3 written assignments.
40% of total marks.
|Yes – optional route.
3 written assignments.
50% of total marks.
|Speaking and Listening requirements||Yes – compulsory element.
10-12 minute discussion with teacher or three shorter interactions, at least one individual.
20% of total marks.
|Available as optional route. Does not contribute to final grade. Certificate of achievement awarded.|
The Introduction of the Reformed GCSE (first teaching, 2015, first awards 2017)
A series of reforms were introduced, largely marketed as ensuring a ‘fairer’ system. I felt, generally, that these changes were positive, because some schools were pushing their students through every GCSE examination possible. My step-niece started her GCSE English and Maths courses in Year 8 and then was put through GCSE exams 3 and 4 times respectively until she got the C grades. She eventually got the C grades and was so turned off by the whole system that she left school with a desire to never step foot in an educational establishment again. Anyway – I digress. Some of the changes over the last 5 years have included:
- Linear GCSEs to stop the retake culture in some subjects.
- ‘First Attempt’ reporting, so that any subsequent result was valid for the child but not the league tables.
- Abolition of the teacher-assessed Speaking and Listening coursework in GCSE English Language (with a shift to 60% examination/40% controlled assessment), moving to…
- … 100% examination courses for GCSE English Language and Literature, with a requirement that students still undertake a S&L assessment. This is filmed and a sample submitted to the boards, but does not contribute to overall grades.
- The new 9-1 GCSE grading system, designed to strengthen our system and help us catch up with the rest of the world and for many reasons, I don’t think that this move is particularly helpful.
Except for if you’re a private school.
As has always been the case, private schools will still be able to use the IGCSE (0500 – outlined above).
The new GCSEs were very much marketed as levelling the playing field. This is NOT a level playing field. OfQUAL, Michael Gove and even OCR said that coursework and controlled assessment were open to abuse by teachers. I agree. I really do – especially when it comes to coursework. If you’re reading this and you’re unclear on the difference: coursework is undertaken in the candidate’s own time. It can be re-drafted and discussed. It can be taken home. Controlled assessment is done under exam conditions, in school, in silence and locked away. It’s still open to abuse, but there were some systems in place to counter this.

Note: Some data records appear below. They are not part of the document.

Relaxed structures from a DFT study of the Σ17 (410)[001] symmetric tilt grain boundary in bcc Mo

They can include metastable forms and reference structures, such as a clean host or a free molecule. Learned potentials proposed many of the starting structures, and made any amorphous part.

One form of the boundary (Mo66), relaxed in r2SCAN:
66
Lattice="3.1508 0 0 0 12.991 0 0 0 25.6942" pbc="T T T"
Mo 0 9.743 0.045
Mo 1.575 1.723 0.479
Mo 0 6.684 0.763
Mo 1.575 11.662 1.222
Mo 0 3.615 1.543
Mo 1.575 8.595 1.941
Mo 0 0.583 2.419
Mo 1.575 5.538 2.639
Mo 0 10.488 3.071
Mo 1.575 2.45 3.565
Mo 0 7.454 3.832
Mo 1.575 12.438 4.248
Mo 0 4.375 4.449
Mo 1.575 9.265 5.057
Mo 0 1.396 5.704
Mo 1.575 6.329 5.659
Mo 0 11.123 5.96
Mo 0 4.628 6.977
Mo 0 7.892 7.233
Mo 1.575 12.825 7.277
Mo 1.575 2.77 7.88
Mo 0 10.87 8.488
Mo 1.575 5.942 8.689
Mo 0 0.959 9.105
Mo 1.575 8.945 9.372
Mo 0 3.992 9.866
Mo 1.575 12.034 10.298
Mo 0 7.078 10.518
Mo 1.575 2.099 10.996
Mo 0 10.11 11.394
Mo 1.575 5.166 11.715
Mo 0 0.189 12.174
Mo 1.575 8.219 12.458
Mo 0 3.248 12.892
Mo 1.575 11.268 13.326
Mo 0 6.307 13.61
Mo 1.575 1.329 14.069
Mo 0 9.376 14.39
Mo 1.575 4.396 14.788
Mo 0 12.408 15.266
Mo 1.575 7.453 15.486
Mo 0 2.503 15.918
Mo 1.575 10.541 16.412
Mo 0 5.537 16.679
Mo 1.575 0.553 17.095
Mo 0 8.616 17.296
Mo 1.575 3.726 17.904
Mo 1.575 6.662 18.506
Mo 0 11.595 18.551
Mo 0 1.868 18.807
Mo 0 8.363 19.824
Mo 1.575 0.166 20.125
Mo 0 5.099 20.08
Mo 1.575 10.221 20.727
Mo 0 2.121 21.335
Mo 1.575 7.049 21.536
Mo 0 12.032 21.952
Mo 1.575 4.046 22.219
Mo 0 8.999 22.713
Mo 1.575 0.957 23.145
Mo 0 5.913 23.365
Mo 1.575 10.892 23.843
Mo 0 2.881 24.241
Mo 1.575 7.825 24.562
Mo 0 12.802 25.021
Mo 1.575 4.772 25.305

One form of the boundary (Mo64), relaxed in r2SCAN:
64
Lattice="3.1508 0 0 0 12.991 0 0 0 24.9266" pbc="T T T"
Mo 2.981 1.552 0.505
Mo 1.39 6.495 0.808
Mo 2.981 11.439 1.111
Mo 1.389 3.473 1.694
Mo 2.963 8.378 1.89
Mo 1.412 0.407 2.339
Mo 2.959 5.345 2.789
Mo 1.396 10.268 2.943
Mo 3 2.34 3.599
Mo 1.371 7.23 3.871
Mo 2.978 12.234 4.093
Mo 1.343 4.195 4.836
Mo 2.954 9.098 4.92
Mo 1.484 1.203 5.424
Mo 2.839 6.111 5.8
Mo 1.348 10.99 5.81
Mo 0 3.01 7.039
Mo 1.575 8.108 7.039
Mo 0 12.879 7.039
Mo 0.312 6.111 8.279
Mo 1.802 10.99 8.269
Mo 1.667 1.203 8.655
Mo 1.808 4.195 9.242
Mo 0.196 9.098 9.159
Mo 0.173 12.234 9.986
Mo 1.78 7.23 10.208
Mo 0.151 2.34 10.48
Mo 1.755 10.268 11.136
Mo 0.192 5.345 11.29
Mo 1.739 0.407 11.74
Mo 0.187 8.378 12.189
Mo 1.762 3.473 12.385
Mo 0.17 11.439 12.968
Mo 1.761 6.495 13.271
Mo 0.17 1.552 13.574
Mo 1.762 9.518 14.158
Mo 0.187 4.613 14.354
Mo 1.739 12.584 14.802
Mo 0.192 7.646 15.252
Mo 1.755 2.723 15.406
Mo 0.151 10.651 16.062
Mo 1.78 5.761 16.334
Mo 0.173 0.757 16.557
Mo 1.808 8.796 17.3
Mo 0.196 3.893 17.384
Mo 1.667 11.788 17.887
Mo 1.802 2.001 18.273
Mo 0.312 6.88 18.263
Mo 0 0.112 19.503
Mo 1.575 4.883 19.503
Mo 0 9.981 19.503
Mo 1.348 2.001 20.733
Mo 2.839 6.88 20.742
Mo 1.484 11.788 21.118
Mo 2.954 3.893 21.622
Mo 1.343 8.796 21.706
Mo 2.978 0.757 22.449
Mo 1.371 5.761 22.672
Mo 3 10.651 22.943
Mo 1.396 2.723 23.599
Mo 2.959 7.646 23.753
Mo 1.412 12.584 24.203
Mo 2.963 4.613 24.652
Mo 1.389 9.518 24.848

One form of the boundary (Mo66), relaxed in r2SCAN:
66
Lattice="3.1508 0 0 0 12.991 0 0 0 25.7135" pbc="T T T"
Mo 0.603 5.934 0.392
Mo 2.18 10.858 0.745
Mo 0.621 2.909 1.118
Mo 2.178 7.814 1.536
Mo 0.607 12.763 1.799
Mo 2.211 4.825 2.334
Mo 0.586 9.707 2.674
Mo 2.185 1.758 2.908
Mo 0.566 6.669 3.56
Mo 2.165 11.577 3.773
Mo 0.698 3.721 4.204
Mo 0.551 0.515 4.623
Mo 2.075 8.549 4.577
Mo 2.363 2.438 5.835
Mo 2.363 5.556 5.835
Mo 0.788 10.516 5.835
Mo 1.024 0.515 7.047
Mo 2.651 8.549 7.093
Mo 0.877 3.721 7.466
Mo 2.561 11.577 7.897
Mo 1.01 6.669 8.11
Mo 2.542 1.758 8.762
Mo 0.99 9.707 8.996
Mo 2.515 4.825 9.336
Mo 0.968 12.763 9.871
Mo 2.548 7.814 10.134
Mo 0.955 2.909 10.552
Mo 2.546 10.858 10.925
Mo 0.972 5.934 11.278
Mo 2.542 0.976 11.701
Mo 0.964 8.947 12.067
Mo 2.54 4.044 12.46
Mo 0.967 12.015 12.825
Mo 2.548 7.057 13.248
Mo 0.971 2.133 13.602
Mo 2.53 10.082 13.974
Mo 0.973 5.177 14.392
Mo 2.543 0.228 14.655
Mo 0.94 8.166 15.19
Mo 2.565 3.284 15.53
Mo 0.966 11.233 15.765
Mo 2.585 6.322 16.417
Mo 0.986 1.414 16.63
Mo 2.453 9.27 17.06
Mo 1.076 4.442 17.434
Mo 2.599 12.476 17.48
Mo 2.363 2.475 18.692
Mo 0.788 7.435 18.692
Mo 0.788 10.553 18.692
Mo 0.499 4.442 19.95
Mo 2.127 12.476 19.904
Mo 2.273 9.27 20.323
Mo 0.59 1.414 20.754
Mo 2.141 6.322 20.966
Mo 0.609 11.233 21.618
Mo 2.161 3.284 21.853
Mo 0.636 8.166 22.193
Mo 2.183 0.228 22.728
Mo 0.602 5.177 22.991
Mo 2.196 10.082 23.409
Mo 0.605 2.133 23.782
Mo 2.178 7.057 24.135
Mo 0.608 12.015 24.558
Mo 2.186 4.044 24.923
Mo 0.611 8.947 25.317
Mo 2.184 0.976 25.682

One form of the boundary (Mo134), relaxed in r2SCAN:
134
Lattice="6.3016 0 0 0 12.991 0 0 0 26.1633" pbc="T T T"
Mo 1.428 9.885 0.039
Mo 4.577 9.881 0.032
Mo 2.998 1.865 0.546
Mo 6.15 1.863 0.525
Mo 1.424 6.82 0.833
Mo 4.573 6.82 0.837
Mo 3.014 11.809 1.214
Mo 6.166 11.814 1.223
Mo 1.418 3.756 1.663
Mo 4.568 3.754 1.652
Mo 6.156 8.71 1.882
Mo 3.002 8.721 1.963
Mo 1.444 0.737 2.449
Mo 4.598 0.742 2.454
Mo 2.98 5.665 2.763
Mo 6.132 5.671 2.77
Mo 4.558 10.645 3.014
Mo 1.46 10.65 3.04
Mo 2.957 2.598 3.678
Mo 6.116 2.596 3.663
Mo 4.568 7.548 3.877
Mo 1.448 7.567 3.875
Mo 3.083 12.604 4.283
Mo 6.191 12.603 4.304
Mo 1.306 4.531 4.632
Mo 4.48 4.498 4.606
Mo 6.092 9.46 4.694
Mo 2.995 9.352 5.077
Mo 1.554 1.524 5.842
Mo 4.721 1.474 5.873
Mo 3.154 6.439 5.879
Mo 6.3 6.535 5.864
Mo 4.643 11.28 5.944
Mo 1.574 11.386 5.889
Mo 1.806 4.55 7.12
Mo 4.974 4.578 7.101
Mo 0.232 9.551 7.095
Mo 0.056 12.718 7.475
Mo 3.213 12.722 7.489
Mo 1.764 7.651 7.828
Mo 4.817 7.703 7.774
Mo 0.18 2.693 8.096
Mo 3.338 2.687 8.074
Mo 1.777 10.763 8.743
Mo 4.843 10.762 8.744
Mo 0.163 5.793 8.933
Mo 3.323 5.776 8.952
Mo 1.695 0.846 9.313
Mo 4.856 0.847 9.311
Mo 3.31 8.822 9.753
Mo 0.152 8.802 9.851
Mo 1.732 3.861 10.077
Mo 4.877 3.863 10.074
Mo 0.14 11.895 10.526
Mo 3.291 11.917 10.547
Mo 1.73 6.923 10.872
Mo 4.879 6.927 10.86
Mo 0.145 1.961 11.221
Mo 3.298 1.977 11.207
Mo 1.729 9.978 11.711
Mo 4.88 9.979 11.712
Mo 0.15 5.025 11.963
Mo 3.302 5.019 11.998
Mo 1.716 0.05 12.419
Mo 4.859 0.051 12.418
Mo 0.154 8.068 12.836
Mo 3.306 8.077 12.803
Mo 1.724 3.11 13.113
Mo 4.873 3.106 13.121
Mo 0.151 11.128 13.607
Mo 3.303 11.126 13.627
Mo 1.728 6.171 13.919
Mo 4.878 6.171 13.915
Mo 0.135 1.177 14.305
Mo 3.287 1.182 14.296
Mo 1.733 9.237 14.734
Mo 4.883 9.235 14.745
Mo 0.145 4.281 14.963
Mo 3.3 4.27 15.045
Mo 1.704 12.249 15.535
Mo 4.858 12.254 15.531
Mo 3.322 7.326 15.844
Mo 0.17 7.32 15.852
Mo 1.743 2.346 16.096
Mo 4.841 2.341 16.121
Mo 0.185 10.395 16.745
Mo 3.344 10.393 16.759
Mo 1.734 5.443 16.958
Mo 4.853 5.424 16.957
Mo 0.111 0.388 17.386
Mo 3.219 0.387 17.365
Mo 1.822 8.493 17.688
Mo 4.995 8.46 17.713
Mo 0.209 3.531 17.776
Mo 3.306 3.639 18.159
Mo 0.001 6.456 18.946
Mo 4.747 11.467 18.923
Mo 4.728 1.605 18.971
Mo 1.659 1.711 19.025
Mo 3.147 6.552 18.961
Mo 1.58 11.517 18.954
Mo 6.069 3.44 20.177
Mo 1.328 8.413 20.182
Mo 4.496 8.441 20.202
Mo 3.088 0.269 20.571
Mo 6.245 0.273 20.556
Mo 1.484 5.288 20.856
Mo 4.537 5.34 20.91
Mo 2.963 10.304 21.156
Mo 6.122 10.298 21.177
Mo 1.459 2.229 21.825
Mo 4.524 2.228 21.825
Mo 2.979 7.215 22.033
Mo 6.139 7.198 22.015
Mo 1.445 12.144 22.393
Mo 4.607 12.145 22.395
Mo 2.992 4.169 22.835
Mo 6.149 4.189 22.933
Mo 1.424 9.128 23.155
Mo 4.569 9.13 23.159
Mo 3.011 1.074 23.629
Mo 6.162 1.096 23.607
Mo 1.423 6.064 23.942
Mo 4.572 6.068 23.954
Mo 3.004 11.014 24.289
Mo 6.156 11.03 24.302
Mo 1.421 3.012 24.793
Mo 4.573 3.013 24.793
Mo 6.152 7.966 25.045
Mo 3 7.972 25.08
Mo 1.442 12.94 25.499
Mo 4.586 12.941 25.501
Mo 2.996 4.914 25.885
Mo 6.148 4.923 25.918

One form of the boundary (Mo146), relaxed in r2SCAN:
146
Lattice="6.3016 0 0 3.1508 12.991 0 0 0 28.4075" pbc="T T T"
Mo 3.443 1.526 0.421
Mo 6.595 1.527 0.423
Mo 1.867 6.495 0.783
Mo 5.019 6.495 0.783
Mo 3.443 11.465 1.145
Mo 6.595 11.464 1.142
Mo 1.867 3.434 1.584
Mo 5.013 3.439 1.596
Mo 3.43 8.409 1.899
Mo 6.586 8.405 1.895
Mo 1.872 0.389 2.339
Mo 5.027 0.383 2.305
Mo 3.434 5.342 2.715
Mo 6.587 5.334 2.715
Mo 4.999 10.319 3.026
Mo 8.152 10.331 3.052
Mo 3.442 2.299 3.496
Mo 6.612 2.286 3.503
Mo 1.853 7.238 3.778
Mo 5.012 7.232 3.78
Mo 3.441 12.238 4.227
Mo 6.587 12.24 4.209
Mo 1.865 4.192 4.667
Mo 5.024 4.194 4.673
Mo 3.414 9.181 4.894
Mo 6.586 9.183 4.899
Mo 5.101 1.162 5.32
Mo 1.965 1.112 5.502
Mo 3.438 6.077 5.746
Mo 6.59 6.056 5.763
Mo 4.937 11.068 6.05
Mo 8.022 11.179 6.152
Mo 6.686 3.025 6.598
Mo 3.474 3.117 6.574
Mo 5.064 7.974 6.677
Mo 8.212 7.976 6.672
Mo 3.606 12.828 7.367
Mo 4.726 1.174 7.885
Mo 1.575 5.028 7.885
Mo 4.726 5.068 7.885
Mo 3.143 9.918 7.877
Mo 6.31 9.918 7.892
Mo 5.847 12.828 8.403
Mo 4.389 7.974 9.093
Mo 7.542 7.976 9.098
Mo 2.766 3.025 9.171
Mo 5.979 3.117 9.195
Mo 7.732 11.179 9.617
Mo 4.515 11.068 9.72
Mo 2.863 6.056 10.006
Mo 6.015 6.077 10.024
Mo 1.186 1.112 10.267
Mo 4.351 1.162 10.45
Mo 2.866 9.183 10.87
Mo 6.038 9.181 10.875
Mo 1.286 4.192 11.102
Mo 4.429 4.194 11.096
Mo 6.012 12.238 11.543
Mo 9.167 12.24 11.561
Mo 4.44 7.232 11.99
Mo 7.599 7.238 11.992
Mo 2.841 2.286 12.267
Mo 6.011 2.299 12.273
Mo 4.454 10.319 12.744
Mo 7.602 10.331 12.718
Mo 2.865 5.334 13.055
Mo 6.018 5.342 13.055
Mo 1.279 0.389 13.43
Mo 4.425 0.383 13.465
Mo 2.866 8.405 13.875
Mo 6.022 8.409 13.87
Mo 1.284 3.434 14.186
Mo 4.439 3.439 14.173
Mo 2.858 11.464 14.627
Mo 6.009 11.465 14.625
Mo 4.433 6.495 14.987
Mo 7.586 6.495 14.987
Mo 2.858 1.527 15.346
Mo 6.009 1.526 15.348
Mo 4.439 9.552 15.8
Mo 7.586 9.557 15.787
Mo 2.866 4.586 16.098
Mo 6.022 4.582 16.103
Mo 4.425 12.608 16.508
Mo 7.58 12.602 16.543
Mo 6.018 7.649 16.919
Mo 2.865 7.657 16.919
Mo 4.454 2.672 17.23
Mo 1.3 2.66 17.255
Mo 2.841 10.705 17.706
Mo 6.011 10.692 17.7
Mo 4.44 5.759 17.983
Mo 7.599 5.753 17.981
Mo 2.866 0.751 18.412
Mo 6.012 0.753 18.43
Mo 4.429 8.797 18.877
Mo 7.587 8.799 18.871
Mo 2.866 3.808 19.103
Mo 6.038 3.81 19.098
Mo 4.351 11.829 19.524
Mo 7.487 11.879 19.706
Mo 6.015 6.914 19.95
Mo 2.863 6.935 19.967
Mo 4.515 1.923 20.253
Mo 1.43 1.812 20.356
Mo 5.979 9.874 20.778
Mo 2.766 9.966 20.802
Mo 1.24 5.015 20.875
Mo 4.389 5.017 20.881
Mo 5.847 0.163 21.57
Mo 3.143 3.073 22.096
Mo 6.31 3.073 22.081
Mo 4.726 7.923 22.088
Mo 7.877 7.963 22.088
Mo 4.726 11.817 22.088
Mo 3.606 0.163 22.607
Mo 1.911 5.015 23.302
Mo 5.064 5.017 23.296
Mo 3.474 9.874 23.399
Mo 6.686 9.966 23.375
Mo 1.72 1.812 23.821
Mo 4.937 1.923 23.924
Mo 3.438 6.914 24.227
Mo 6.59 6.935 24.21
Mo 8.267 11.879 24.471
Mo 5.101 11.829 24.653
Mo 3.414 3.81 25.079
Mo 6.586 3.808 25.074
Mo 5.024 8.797 25.3
Mo 8.166 8.799 25.306
Mo 3.441 0.753 25.747
Mo 0.285 0.751 25.765
Mo 1.853 5.753 26.196
Mo 5.012 5.759 26.193
Mo 3.442 10.692 26.477
Mo 6.612 10.705 26.47
Mo 1.851 2.66 26.922
Mo 4.999 2.672 26.947
Mo 3.434 7.649 27.258
Mo 6.587 7.657 27.258
Mo 8.173 12.602 27.634
Mo 5.027 12.608 27.669
Mo 3.43 4.582 28.074
Mo 6.586 4.586 28.079
Mo 5.013 9.552 28.377
Mo 8.168 9.557 28.39

The cleaved cell (Mo66), relaxed in r2SCAN:
66
Lattice="3.1508 0 0 0 12.991 0 0 0 38.6942" pbc="T T F"
Mo 0.002 4.664 7.016
Mo 1.578 12.734 7.418
Mo 0.002 7.809 7.747
Mo 1.578 2.928 7.967
Mo 0.002 10.963 8.348
Mo 1.578 5.946 8.683
Mo 0.002 0.957 9.095
Mo 1.578 8.975 9.42
Mo 0.002 3.996 9.89
Mo 1.578 12.032 10.287
Mo 0.002 7.071 10.655
Mo 1.578 2.091 11.022
Mo 0.002 10.126 11.38
Mo 1.578 5.164 11.761
Mo 0.002 0.187 12.191
Mo 1.578 8.228 12.514
Mo 0.002 3.245 12.929
Mo 1.578 11.28 13.332
Mo 0.002 6.303 13.68
Mo 1.578 1.335 14.088
Mo 0.002 9.388 14.415
Mo 1.578 4.394 14.829
Mo 0.002 12.415 15.283
Mo 1.578 7.458 15.528
Mo 0.002 2.501 15.949
Mo 1.578 10.542 16.418
Mo 0.002 5.535 16.726
Mo 1.578 0.545 17.115
Mo 0.002 8.626 17.337
Mo 1.578 3.721 17.943
Mo 1.578 6.664 18.543
Mo 0.002 11.579 18.59
Mo 0.002 1.857 18.834
Mo 0.002 8.352 19.86
Mo 0.002 5.084 20.105
Mo 1.578 0.168 20.151
Mo 1.578 10.217 20.751
Mo 0.002 2.13 21.358
Mo 1.578 7.04 21.58
Mo 0.002 12.03 21.969
Mo 1.578 4.046 22.277
Mo 0.002 8.996 22.745
Mo 1.578 0.962 23.167
Mo 0.002 5.919 23.411
Mo 1.578 10.889 23.865
Mo 0.002 2.892 24.279
Mo 1.578 7.83 24.606
Mo 0.002 12.799 25.014
Mo 1.578 4.784 25.362
Mo 0.002 9.741 25.766
Mo 1.578 1.733 26.18
Mo 0.002 6.682 26.503
Mo 1.578 11.66 26.933
Mo 0.002 3.63 27.314
Mo 1.578 8.587 27.672
Mo 0.002 0.576 28.039
Mo 1.578 5.536 28.407
Mo 0.002 10.491 28.804
Mo 1.578 2.48 29.274
Mo 0.002 7.453 29.599
Mo 1.578 12.442 30.011
Mo 0.002 4.468 30.346
Mo 1.578 9.423 30.727
Mo 0.002 1.314 30.947
Mo 1.578 6.239 31.276
Mo 0.002 11.16 31.678

The cleaved cell (Mo66), relaxed in r2SCAN:
66
Lattice="3.1508 0 0 0 12.991 0 0 0 38.6942" pbc="T T F"
Mo 1.602 6.568 6.827
Mo 1.602 9.682 7.543
Mo 0.026 4.865 7.803
Mo 1.602 12.822 8.313
Mo 0.026 7.872 8.503
Mo 1.602 2.922 8.922
Mo 0.026 10.922 9.235
Mo 1.602 5.933 9.712
Mo 0.026 0.963 9.984
Mo 1.602 8.993 10.467
Mo 0.026 4.006 10.793
Mo 1.602 12.045 11.229
Mo 0.026 7.089 11.578
Mo 1.602 2.103 11.957
Mo 0.026 10.161 12.321
Mo 1.602 5.163 12.723
Mo 0.026 0.209 13.098
Mo 1.602 8.231 13.49
Mo 0.026 3.259 13.849
Mo 1.602 11.289 14.294
Mo 0.026 6.311 14.612
Mo 1.602 1.346 15.026
Mo 0.026 9.401 15.352
Mo 1.602 4.399 15.782
Mo 0.026 12.429 16.208
Mo 1.602 7.462 16.487
Mo 0.026 2.516 16.88
Mo 1.602 10.56 17.389
Mo 0.026 5.544 17.666
Mo 1.602 0.565 18.059
Mo 0.026 8.634 18.262
Mo 1.602 3.743 18.9
Mo 1.602 6.675 19.505
Mo 0.026 11.618 19.503
Mo 0.026 1.87 19.762
Mo 0.026 8.393 20.79
Mo 1.602 0.18 21.091
Mo 0.026 5.138 21.068
Mo 1.602 10.241 21.695
Mo 0.026 2.149 22.287
Mo 1.602 7.076 22.53
Mo 0.026 12.053 22.914
Mo 1.602 4.073 23.203
Mo 0.026 9.019 23.686
Mo 1.602 0.986 24.102
Mo 0.026 5.94 24.359
Mo 1.602 10.912 24.807
Mo 0.026 2.911 25.197
Mo 1.602 7.851 25.554
Mo 0.026 12.818 25.963
Mo 1.602 4.804 26.302
Mo 0.026 9.757 26.712
Mo 1.602 1.751 27.118
Mo 0.026 6.693 27.467
Mo 1.602 11.663 27.872
Mo 0.026 3.658 28.199
Mo 1.602 8.605 28.595
Mo 0.026 0.582 28.996
Mo 1.602 5.553 29.42
Mo 0.026 10.525 29.796
Mo 1.602 2.536 30.188
Mo 0.026 7.529 30.522
Mo 1.602 12.51 30.919
Mo 0.026 4.391 31.111
Mo 1.602 9.294 31.461
Mo 0.026 1.249 31.867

This isn’t a level playing field. This is like playing on rubble on our half of the pitch. The state-schools are using the new 9-1, strengthened specification while private schools can still, well, abuse the system. I simply will not accept that submitting coursework as 50% of your final mark is as hard as sitting 4 hours of examinations at the end of a course, especially if you come from a family that has enough status, wealth, power or whatever other prowess to raise the funds to pay for your education. What parent wouldn’t want to help his or her child with this? It’s an easier gig. While private schools aren’t subject to the same performance tables as state schools, they’re still sending citizens out into the work-force and producing candidates for UCAS. Their alumni are at a direct advantage over their peers in the state-system when it comes to their GCSE English results.
I do not want to see a return of coursework or controlled assessment. I don’t think that the petition to ‘allow state-schools to do 40% coursework like private schools do’ is where my heart is.
I just thought, for a while, that my kids would be able to compete in a truly fair battle. How wrong I was.